There must be an increase in personal savings by roughly 50% and these savings must be translated into financial investment. Until now, the norm has been that people save and invest in physical assets like gold, which has no returns. Large financial investment is needed to fix and improve the economy of the nation. The Indian infrastructure is seriously lacking as can be seen with the collapse of the Bombay airport, and the grave scarcity of water in Chennai.

If the infrastructure is significantly improved, the nation would indubitably witness better productivity. India has funds and is willing to utilize this money but incremental increases make no difference if the money is not used properly. It is much more important to improve or rather rethink the ways in which the money should be spent. We need to consider the infrastructure involved in order to bring about effective utilization of the money spent. This holds true for all sectors of the economy – education, defence, trade route protection etc. Innovation is the need of the hour, and with good digital infrastructure, better results can be attained with respect to investment. More money will not lead to results if there is no supporting infrastructure.

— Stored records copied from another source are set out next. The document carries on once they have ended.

Calculated properties

With rev-vdW-DF2, we obtain for the cubic MgBa2H6 (1 1 1) surface (space group Fm-3m) (18.4 Å thick film) an electron affinity of 1.5 eV.
Calculations on a two-dimensional structure of 16H polytype of CdI2 (space group P63mc) (thickness 1 layer) with r²SCAN+D3(BJ) yield an electron affinity of 3.7 eV.
Calculations on the cubic CrNaF6 (0 0 1) surface (space group Fm-3m) (4.1 Å thick film) with DFT-HSE06 yield an electron affinity of 7.1 eV.
With DFT-HSE06, we obtain for a (10-10) film of PbSnS2 (about 8 Å thick ({211} on the underlying cubic axes), with Sr for the outermost Pb) an electron affinity of 2.7 eV.
Calculations on the orthorhombic TlK2Cl3 (0 0 1) surface (space group Immm) (13.3 Å thick film) with HISS yield an electron affinity of 1.0 eV.
With r²SCAN+D3(BJ)+SOC, we obtain for the monoclinic AlGa5N3Sb3 (0 1 0) surface (space group Cm) (16.7 Å thick film) an electron affinity of 4.0 eV.
With MS-PBEl, we obtain for the (110) surface of GaTaO4 (space group C2/m) (3.6 Å film) an electron affinity of 3.2 eV.
Calculations on a thin film exposing the (11-20) face of CrMgRbBr6 (~10 Å thick, outermost Br replaced by I) with DFT-HSE06 yield an electron affinity of 5.1 eV.
With DFT-HSE06, we obtain for the monoclinic SrCO3 (0 1 0) surface (space group P21/m) (10.1 Å thick film) an electron affinity of 1.6 eV.
Calculations on the (001) surface of Rb2PdH2 (space group I4/mmm) (6.3 Å film) with DFT-r2SCAN yield an electron affinity of 0.4 eV.
With DFT (LDA), we obtain for the tetragonal ordered HgS0.5Se0.5 (1 1 0) surface (space group I-42d) (12.7 Å thick film) an electron affinity of 5.1 eV.
With WC, we obtain for the (100) surface of Mg2Zn3Se5 (space group I-4m2) (4.1 Å film) an electron affinity of 3.1 eV.
With HSE06+D3, we obtain for a sheet of ZrTiS4 (space group P2/m) (2 layers) an electron affinity of 5.5 eV.
With DFT-HSE06, we obtain for the monoclinic HgTlLiTe2 (1 1 0) surface (space group C2/m) (8.6 Å thick film) an electron affinity of 3.3 eV.
Calculations on Ti substituting for Hf in a sheet of HfS2 (11.1% Ti) with rev-vdW-DF2 yield an electron affinity of 5.7 eV.
With DFT-PBEsol, we obtain for the monoclinic TlRbO (0 1 0) surface (space group C2/m) (11.0 Å thick film) an electron affinity of 1.9 eV.
With DFT-HSE06, we obtain for the orthorhombic AlBiO3 (1 0 0) surface (space group Pnma) (5.4 Å thick film) an electron affinity of 1.7 eV.
Calculations on a two-dimensional structure of monoclinic Ge2PtSe2Te2 (space group C2/m) (layer count 2) with TASK yield an electron affinity of 4.5 eV.
Calculations on the orthorhombic Cd2OSe (1 1 0) surface (space group Cmc21) (3.6 Å thick film) with DFT (LDA) yield an electron affinity of 4.0 eV.
Calculations on the tetragonal ordered CdSe0.8Te0.2 (1 0 0) surface (space group I-4) (19.5 Å thick film) with HSE03 yield an electron affinity of 4.7 eV.
Calculations on the monoclinic Zn3MgSeTe3 (0 1 0) surface (space group Cm) (10.7 Å thick film) with DFT-r2SCAN yield an electron affinity of 3.3 eV.
With DFT-r2SCAN, we obtain for the (11-20) surface of PbSnSSe (space group R3m) (10.5 Å film) (remark: doubtful: the cells may differ in a second way, such as a distortion that only some of them made, so their differences needn't come from the stated change) an electron affinity of 3.7 eV.
With DFT-r2SCAN, we obtain for the (100) surface of MgHg2Zn2Te5 (space group Imm2) (4.4 Å film) an electron affinity of 3.4 eV.
With HISS, we obtain for the orthorhombic ZnSrOTe (1 0 0) surface (space group Cmc21) (4.2 Å thick film) an electron affinity of 2.3 eV.
Calculations on the orthorhombic Pd3Cs2S4 (1 1 0) surface (space group Fmmm) (5.4 Å thick film) with DFT-PBEsol yield an electron affinity of 3.2 eV.
Calculations on the trigonal RbGeSbBr6 (11-20) surface (space group P312) (10.8 Å thick film) with HLE16 yield an electron affinity of 5.3 eV.
Calculations on the orthorhombic CuKO2 (1 0 0) surface (space group Cmcm) (4.5 Å thick film) with HSEsol yield an electron affinity of 1.6 eV.
Calculations on the (010) surface of LuSeO3Cl (space group Pnma) (10.2 Å film) with HISS yield an electron affinity of 2.2 eV.
Calculations on the orthorhombic SnGeSSe (1 0 0) surface (space group Pmmn) (4.0 Å thick film) with DFT-PBEsol yield an electron affinity of 3.8 eV.
With DFT-HSE06, we obtain for the rhombohedral BiKTe2 (11-20) surface (space group R-3m) (9.0 Å thick film) an electron affinity of 2.9 eV.
With HSE06+D3, we obtain for a two-dimensional structure of monoclinic Sb2SeTe2 (space group P2/m) (layer count 3) an electron affinity of 4.5 eV.
Calculations on the (100) surface of Cs4RhO4 (space group I4/m) (12.9 Å film) with r²SCAN+D3(BJ) (remark: not the ground state) yield an electron affinity of 1.0 eV.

India can also make use of overseas borrowing to meet her infrastructure needs, instead of just relying on the public–private partnership investment. However, it must be borne in mind that overseas borrowing is a double-edged sword. On one hand there has till date been no capital call-out with respect to India. This means that India as a sovereign nation is not in trouble and therefore can engage and expand its overseas borrowing. However, India must be careful to not overshoot its borrowing capacity as in that case the country’s external debt would significantly increase. Borrowing something like $50 billion is feasible but anything above $1 trillion is not.

$5 trillion economy

 If India desires to become a $5 trillion economy, certain things can be effectively done to set the ball rolling towards this goal. The first and foremost thing to do would be to fix a goal regarding the elimination of the primary deficits. As of now, India spends more than what it earns. There should be a balance of payments with spending being roughly equivalent to earning.

Secondly, improvement of the tax base and effecting compliance with taxes is imperative. This can be done if the public has faith in the government which in turn can only be achieved if the government were to limit wasteful spending, for instance, reduction in the size of government salary and pension.

The third thing to do would be to improve implementation procedures. India does not usually end up finishing its projects and tends to drag things through. Finishing and allowing for proper implementation would reduce additional costs in maintenance and limit other extraneous expenses. For instance, if there were proper implementation, we would not have witnessed the collapse of the Bombay Airport or Chennai’s water crisis.

The last way to achieve this goal would be to conceive more innovative ideas with respect to policy making. India is indeed going through an intelligence vacuum where the same ideas are constantly being repeated or schemes inspired by the West are being put into effect. Times have changed, and it is thus of vital importance to have a newer insight into matters and have ideas that are inherently Indian and suit the Indian psyche. One example of an innovative Indian idea is the UPI payment system. This proposal has revolutionized payment gateways in the country, allowing for large scale progress and pushing it towards the path of becoming a $5 trillion economy.